LONDON: In its survey on the communications markets in 12 major territories, Ofcom found that TV viewing in the U.K. rose by 3 percent last year, the biggest gain out of all the countries featured in the report.

The British media regulator’s International Communications Market report looks at the £548-billion communications market in 12 territories, analyzing use of TV, radio, broadband and telephony.

Among the key findings is that the U.K. has the highest proportion of digital TV homes, at 88 percent, followed by the U.S. (76 percent), France (72 percent), Japan (65 percent), Italy (63 percent) and Canada (61 percent), with Germany lagging behind at just 37 percent.
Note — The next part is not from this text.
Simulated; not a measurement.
{"material": "amorphous SiO₂/largely crystalline HfO₂ with an oxide layer of 50% Be and 50% Ga", "family": "dipole layers between amorphous silica and largely crystalline hafnia", "design": {"dopant": "Be", "codopant": "Ga", "share": 50}, "added_cations_1e14_per_cm2": {"Be": 3.63, "Ga": 3.63}, "method": "Learned potentials made this structure. NEP89 quenched the two films, and PET-MAD relaxed them, and then, with every mass set to 25 u, melted the middle of the stack at 5000 K, held it at 3200 K for 4.5 ps, cooled it to 1400 K in 9 ps and then to 100 K, and relaxed it. r²SCAN at 500 eV (PAW, Γ point, dipole correction) then relaxed it for up to 12 steps, towards 0.12 eV/Å. Atoms tagged 0 stayed where the potentials put them, and those tagged 2 moved as one body. The undoped stacks' and crystalline oxides' values were calculated beforehand in the DFT code, with the same PAW files. A threshold shift is the vacuum step of a blank, which is the same stack with a layer of HfO₂, less this stack's.", "check_against_measurements": "This method missed its check: for six elements, differences between mean shifts were 0.32 V off, where 0.25 was allowed and predicting no change gives 0.44. That supports a large change's direction, and not its size. The other quantities are unchecked. No measured shift was compared for Be. No measured shift was compared for Ga.", "limits": "There is no silicon channel, gate metal or fixed charge, and the layer was put at the interface by hand. The potentials have no explicit long-range electrostatics. PET-MAD's energies favour large dipoles more than r²SCAN's do, so it probably exaggerates differences between layers. The slab's free faces can set its gap. The melt's height is fixed by an assumed volume for each oxide, which the added thickness mostly repeats.", "note": "This is one small glass. Its step scatters from glass to glass by 0.6 to 1.2 V, depending on the layer, so only the mean of many is a prediction. A state's shares are as the DFT code divides it among the atoms, and another division would give other shares.", "zero_of_the_shifts": "The blank only adds HfO₂ to HfO₂, which should shift nothing, yet its vacuum step lies 0.26 ± 0.05 V from that of the stack with no layer, for an unknown cause. So the zero of these shifts is unsure by about that much, and those from the blank were mostly more negative than the measured ones.", "threshold_shift_of_all_cells_V": {"mean": 0.03, "standard_error": 0.076, "cells": 126, "mean_from_the_stack_with_no_layer": 0.293}, "r2SCAN": {"vacuum_step_hafnia_less_silica_eV": -1.871, "slab_gap_eV": 3.831, "highest_filled_state_shares": {"O": 0.95, "Si": 0.03, "Hf": 0.01, "Be": 0.01, "Ga": 0.0}, "lowest_empty_state_shares": {"O": 0.47, "Si": 0.0, "Hf": 0.36, "Be": 0.0, "Ga": 0.17}, "threshold_shift_V": 0.244, "largest_force_left_eV_per_angstrom": 0.913, "dopants": {"Be": {"effective_coordination_number": 3.23, "oxygen_bond_angstrom": 1.576, "share_of_its_oxygens_on_Si": 0.85, "share_of_its_oxygens_on_Hf": 0.38}, "Ga": {"effective_coordination_number": 4.01, "oxygen_bond_angstrom": 1.852, "share_of_its_oxygens_on_Si": 0.2, "share_of_its_oxygens_on_Hf": 0.87}}, "Si_O_Si_bridges": 40, "oxygens_on_one_Si": 16, "O_O_bonds": 0}, "structure_from_the_learned_potentials": {"cell_angstrom": [10.5, 10.5, 28.0], "elements": "O O O Si O Si Si Si O O O O O O Si O Si Si O O O O O O Si O Si O O Si Si Si O Si O O O Si Si O O O O O O O O Si O O O Si O Si O O O O O O Si O Si O Si O Si O Si O Si O O O O O O O Hf O O O O O O Hf Hf Hf O Hf O Hf O O Hf O O O O O O O O O O Hf O O Hf O O O O Hf O Hf Hf O O O O Hf O Hf O O Hf O O O Hf Hf O O Hf Hf Hf Hf O Hf Hf O O Hf Be Ga Be O O Ga O O Ga O O O Be O O Ga Be O", "tags": "101000111111111001111000110001010101111100111011101011100000001001110000112112112122122211111222121211211222112211112222212112211111212222212221111111111111111111", "positions_angstrom": [[4.93, 7.71, 11.228], [4.009, 0.845, 5.721], [4.952, 1.67, 10.911], [4.506, 9.771, 5.836], [3.148, 3.468, 6.189], [2.521, 4.906, 6.785], [3.57, 5.052, 9.718], [8.065, 2.284, 9.5], [4.623, 2.985, 13.372], [0.978, 7.973, 10.049], [0.868, 3.437, 9.79], [8.808, 9.13, 17.918], [2.52, 5.881, 10.609], [9.208, 7.684, 12.476], [2.96, 2.89, 13.528], [4.399, 2.02, 8.081], [7.486, 9.611, 6.028], [4.942, 2.426, 9.528], [2.576, 3.87, 14.765], [4.445, 10.014, 12.211], [8.117, 1.143, 10.702], [7.993, 0.663, 5.886], [10.472, 0.589, 6.271], [8.596, 8.468, 5.614], [5.505, 9.242, 11.295], [7.348, 6.734, 10.757], [9.773, 7.464, 6.169], [3.448, 8.718, 5.125], [9.188, 4.302, 8.299], [3.85, 10.403, 13.667], [3.411, 1.947, 6.784], [8.208, 8.039, 11.319], [0.634, 7.739, 5.28], [10.007, 4.28, 9.799], [2.069, 1.305, 7.442], [2.794, 9.27, 14.147], [9.502, 0.177, 15.786], [8.241, 1.588, 12.26], [1.142, 6.678, 11.022], [8.721, 3.492, 10.394], [2.666, 6.396, 6.077], [0.243, 10.16, 8.667], [8.953, 8.67, 9.998], [3.556, 3.437, 9.984], [1.342, 7.213, 12.606], [9.349, 5.873, 6.097], [5.66, 9.813, 9.773], [9.096, 9.93, 14.404], [8.418, 0.321, 13.257], [8.902, 1.745, 8.165], [6.522, 2.736, 9.175], [9.834, 4.478, 6.81], [5.106, 5.331, 10.158], [9.741, 2.925, 14.235], [10.385, 5.686, 10.601], [1.863, 9.152, 6.965], [10.144, 7.732, 7.746], [6.03, 9.548, 5.255], [9.42, 3.087, 6.005], [0.948, 4.583, 6.959], [9.185, 1.55, 6.565], [3.348, 5.159, 8.142], [5.823, 6.761, 10.248], [7.209, 9.273, 7.591], [2.166, 7.961, 5.851], [6.49, 4.929, 14.725], [10.311, 8.636, 9.116], [5.198, 0.166, 14.556], [1.078, 0.036, 7.327], [4.611, 9.432, 7.434], [5.838, 8.989, 8.389], [5.655, 7.423, 8.777], [8.323, 2.689, 15.048], [8.216, 1.032, 18.606], [1.639, 4.132, 22.822], [10.446, 7.088, 14.921], [2.961, 7.301, 18.602], [4.078, 0.623, 22.872], [4.351, 0.665, 17.483], [5.439, 2.602, 16.43], [1.674, 2.385, 20.866], [10.278, 4.405, 14.544], [1.638, 0.632, 22.819], [6.89, 7.626, 22.823], [0.379, 0.42, 19.282], [5.515, 4.126, 21.349], [0.267, 4.128, 21.347], [8.184, 5.875, 22.447], [0.817, 3.995, 19.195], [6.419, 3.018, 14.679], [0.46, 1.898, 14.442], [1.496, 5.87, 18.746], [0.313, 5.966, 17.118], [4.08, 4.125, 22.873], [5.515, 0.624, 21.35], [9.328, 0.628, 22.875], [7.024, 9.076, 11.847], [1.676, 9.376, 20.865], [7.989, 6.618, 16.997], [9.331, 4.127, 22.873], [5.488, 7.752, 15.388], [0.45, 7.597, 19.186], [9.647, 2.38, 21.057], [2.798, 5.256, 17.121], [6.226, 7.727, 19.144], [8.182, 9.374, 22.448], [9.652, 9.38, 21.059], [4.398, 2.374, 21.059], [7.013, 9.631, 18.744], [5.425, 5.921, 17.146], [6.925, 5.877, 20.864], [9.65, 5.877, 21.054], [0.87, 9.185, 16.956], [1.265, 5.372, 15.358], [2.898, 0.954, 16.212], [6.922, 5.833, 18.711], [8.18, 2.377, 22.45], [4.4, 9.374, 21.057], [6.926, 9.371, 20.866], [6.89, 4.129, 22.82], [1.64, 7.625, 22.816], [1.215, 0.378, 15.361], [1.676, 5.873, 20.861], [9.817, 7.696, 16.731], [9.355, 2.676, 12.668], [4.4, 5.874, 21.057], [0.264, 0.63, 21.349], [5.612, 0.55, 19.255], [0.526, 1.611, 17.113], [3.444, 2.681, 18.271], [1.974, 9.151, 18.681], [1.595, 2.077, 18.72], [9.332, 7.625, 22.869], [8.007, 8.804, 14.924], [0.267, 7.626, 21.344], [5.518, 7.624, 21.35], [2.931, 5.874, 22.445], [2.93, 2.376, 22.448], [4.08, 7.624, 22.873], [4.479, 4.045, 17.424], [2.932, 9.373, 22.447], [6.924, 2.375, 20.867], [6.887, 0.625, 22.82], [3.844, 7.287, 16.664], [5.369, 2.277, 12.198], [6.713, 6.401, 15.683], [2.335, 7.824, 13.797], [5.547, 4.325, 19.128], [2.165, 3.248, 12.204], [6.298, 9.411, 15.3], [8.243, 4.308, 18.847], [2.893, 0.41, 18.934], [7.981, 2.635, 19.299], [3.685, 9.172, 17.246], [2.674, 6.888, 15.024], [0.07, 9.412, 13.958], [10.404, 7.805, 13.436], [6.16, 10.102, 16.986], [2.855, 1.208, 13.669], [9.709, 0.342, 17.691], [2.021, 3.178, 10.727], [6.81, 2.248, 12.74]]}, "structure_after_r2SCAN": {"cell_angstrom": [10.5, 10.5, 28.0], "elements": "O O O Si O Si Si Si O O O O O O Si O Si Si O O O O O O Si O Si O O Si Si Si O Si O O O Si Si O O O O O O O O Si O O O Si O Si O O O O O O Si O Si O Si O Si O Si O Si O O O O O O O Hf O O O O O O Hf Hf Hf O Hf O Hf O O Hf O O O O O O O O O O Hf O O Hf O O O O Hf O Hf Hf O O O O Hf O Hf O O Hf O O O Hf Hf O O Hf Hf Hf Hf O Hf Hf O O Hf Be Ga Be O O Ga O O Ga O O O Be O O Ga Be O", "tags": "101000111111111001111000110001010101111100111011101011100000001001110000112112112122122211111222121211211222112211112222212112211111212222212221111111111111111111", "positions_angstrom": [[4.93, 7.68, 11.233], [4.009, 0.845, 5.721], [4.781, 1.416, 10.749], [4.506, 9.771, 5.836], [3.148, 3.468, 6.189], [2.521, 4.906, 6.785], [3.56, 4.985, 9.709], [8.051, 2.177, 9.516], [4.47, 2.133, 13.363], [0.986, 7.892, 10.068], [0.901, 3.357, 9.743], [8.667, 8.27, 17.836], [2.49, 5.769, 10.602], [9.232, 7.421, 12.446], [2.814, 2.182, 13.452], [4.399, 2.02, 8.081], [7.486, 9.611, 6.028], [4.923, 2.366, 9.538], [2.439, 3.199, 14.654], [4.744, 10.102, 12.321], [8.087, 0.917, 10.573], [7.993, 0.663, 5.886], [10.472, 0.589, 6.271], [8.596, 8.468, 5.614], [5.599, 9.159, 11.282], [7.339, 6.615, 10.705], [9.773, 7.464, 6.169], [3.448, 8.718, 5.125], [9.188, 4.302, 8.299], [3.784, 9.859, 13.691], [3.411, 1.947, 6.784], [8.259, 7.856, 11.289], [0.634, 7.739, 5.28], [10.014, 4.157, 9.752], [2.069, 1.305, 7.442], [3.077, 8.453, 13.731], [9.229, -0.399, 15.733], [8.182, 1.064, 12.183], [1.087, 6.526, 10.966], [8.781, 3.336, 10.387], [2.666, 6.396, 6.077], [0.243, 10.16, 8.667], [8.991, 8.574, 10.012], [3.563, 3.386, 10.01], [1.25, 6.777, 12.606], [9.349, 5.873, 6.097], [5.72, 9.77, 9.791], [9.009, 9.358, 14.3], [8.742, -0.178, 13.047], [8.902, 1.745, 8.165], [6.51, 2.686, 9.268], [9.834, 4.478, 6.81], [5.08, 5.301, 10.146], [9.543, 2.482, 14.161], [10.34, 5.58, 10.515], [1.863, 9.152, 6.965], [10.144, 7.732, 7.746], [6.03, 9.548, 5.255], [9.42, 3.087, 6.005], [0.948, 4.583, 6.959], [9.185, 1.55, 6.565], [3.348, 5.159, 8.142], [5.809, 6.714, 10.222], [7.209, 9.273, 7.591], [2.166, 7.961, 5.851], [6.264, 4.229, 14.543], [10.341, 8.61, 9.122], [4.929, -0.456, 14.847], [1.078, 0.036, 7.327], [4.611, 9.432, 7.434], [5.838, 8.989, 8.389], [5.655, 7.423, 8.777], [8.178, 2.188, 15.018], [8.115, 0.123, 18.618], [1.554, 3.254, 22.709], [10.378, 6.521, 14.961], [2.86, 6.535, 18.501], [3.993, -0.256, 22.759], [4.275, -0.135, 17.365], [5.357, 1.841, 16.351], [1.59, 1.507, 20.752], [10.12, 3.96, 14.379], [1.553, -0.247, 22.706], [6.806, 6.748, 22.71], [0.333, -0.452, 19.171], [5.431, 3.248, 21.236], [0.183, 3.25, 21.234], [8.099, 4.997, 22.334], [0.781, 3.149, 19.1], [6.266, 2.314, 14.581], [0.264, 1.468, 14.424], [1.46, 5.007, 18.624], [0.263, 5.062, 17.012], [3.996, 3.246, 22.76], [5.431, -0.254, 21.237], [9.244, -0.251, 22.762], [7.096, 8.917, 11.815], [1.592, 8.498, 20.752], [7.939, 5.79, 16.892], [9.247, 3.248, 22.759], [5.445, 6.999, 15.354], [0.314, 6.71, 18.996], [9.562, 1.501, 20.944], [2.772, 4.504, 17.014], [6.115, 6.847, 19.055], [8.097, 8.496, 22.335], [9.567, 8.502, 20.946], [4.314, 1.496, 20.946], [6.892, 8.765, 18.661], [5.383, 5.099, 17.059], [6.841, 4.999, 20.75], [9.565, 4.999, 20.94], [0.66, 8.548, 16.951], [1.19, 4.717, 15.23], [2.588, 0.352, 16.396], [6.866, 4.972, 18.602], [8.096, 1.498, 22.336], [4.316, 8.495, 20.944], [6.842, 8.493, 20.753], [6.806, 3.25, 22.706], [1.555, 6.747, 22.703], [0.914, -0.052, 15.403], [1.592, 4.995, 20.747], [9.81, 6.855, 16.829], [9.102, 2.307, 12.616], [4.316, 4.996, 20.943], [0.18, -0.248, 21.236], [5.499, -0.297, 19.144], [0.208, 0.963, 17.122], [3.398, 1.937, 18.296], [1.884, 8.394, 18.582], [1.546, 1.237, 18.584], [9.247, 6.746, 22.756], [7.798, 8.308, 14.587], [0.183, 6.748, 21.231], [5.434, 6.746, 21.236], [2.847, 4.996, 22.332], [2.846, 1.498, 22.335], [3.996, 6.746, 22.76], [4.394, 3.244, 17.359], [2.847, 8.495, 22.334], [6.839, 1.497, 20.754], [6.803, -0.253, 22.706], [3.794, 6.514, 16.584], [5.167, 1.287, 12.188], [6.634, 5.604, 15.597], [2.392, 7.143, 13.669], [5.496, 3.488, 19.036], [2.109, 2.524, 12.081], [6.162, 8.696, 15.214], [8.173, 3.454, 18.778], [2.858, -0.407, 18.889], [7.886, 1.776, 19.176], [3.531, 8.416, 17.075], [2.61, 6.22, 14.945], [0.077, 8.887, 14.089], [10.388, 7.341, 13.489], [6.066, 9.249, 16.938], [2.609, 0.51, 13.773], [9.58, -0.522, 17.631], [2.038, 2.932, 10.645], [6.663, 1.35, 12.759]]}, "run_times": ["melt and quench of 2 cells with the learned potential PET-MAD, 64 runs (162 atoms): 2,162 to 5,181 s each on 4 vCPUs (AMD EPYC, Intel Xeon).", "r²SCAN relaxation, 127 runs (162 atoms): 99 to 544 s each on 16 vCPUs (AMD EPYC, Intel Xeon).", "HSE06 single point, 4 runs (162 atoms): 390 to 727 s each on 16 vCPUs (AMD EPYC, Intel Xeon)."]}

TV viewing per day in the U.K. stands at 225 minutes. This is less than the U.S. (277 minutes), Italy (234 minutes), Poland (232 minutes), Spain (227 minutes) and Canada (228 minutes), but ahead of Germany (207 minutes), France (204 minutes), the Netherlands (184 minutes), Ireland (186 minutes) and Sweden (160 minutes). The U.K. recorded the biggest increase in per-day viewing, of 3 percent, while the biggest decrease was seen in Poland, at 3.7 percent.

In the U.K., the number of homes paying for HD by the end of 2008 was 1.3 million, the same as France, ranking behind the U.S. (21.7 million) and Canada (2.2 million), but ahead of Germany (200,000) and Italy (100,000).
Of the markets surveyed, France showed the biggest increase in multichannel viewing share, rising by 26 percent to 22 percent. In the U.K., multichannel viewing share gained 7.9 percent to 40 percent.

Italy had the highest terrestrial viewing share, at 84 percent, followed by France at 78 percent and Germany at 68 percent. The U.S. had the highest multichannel viewing share, of 72 percent.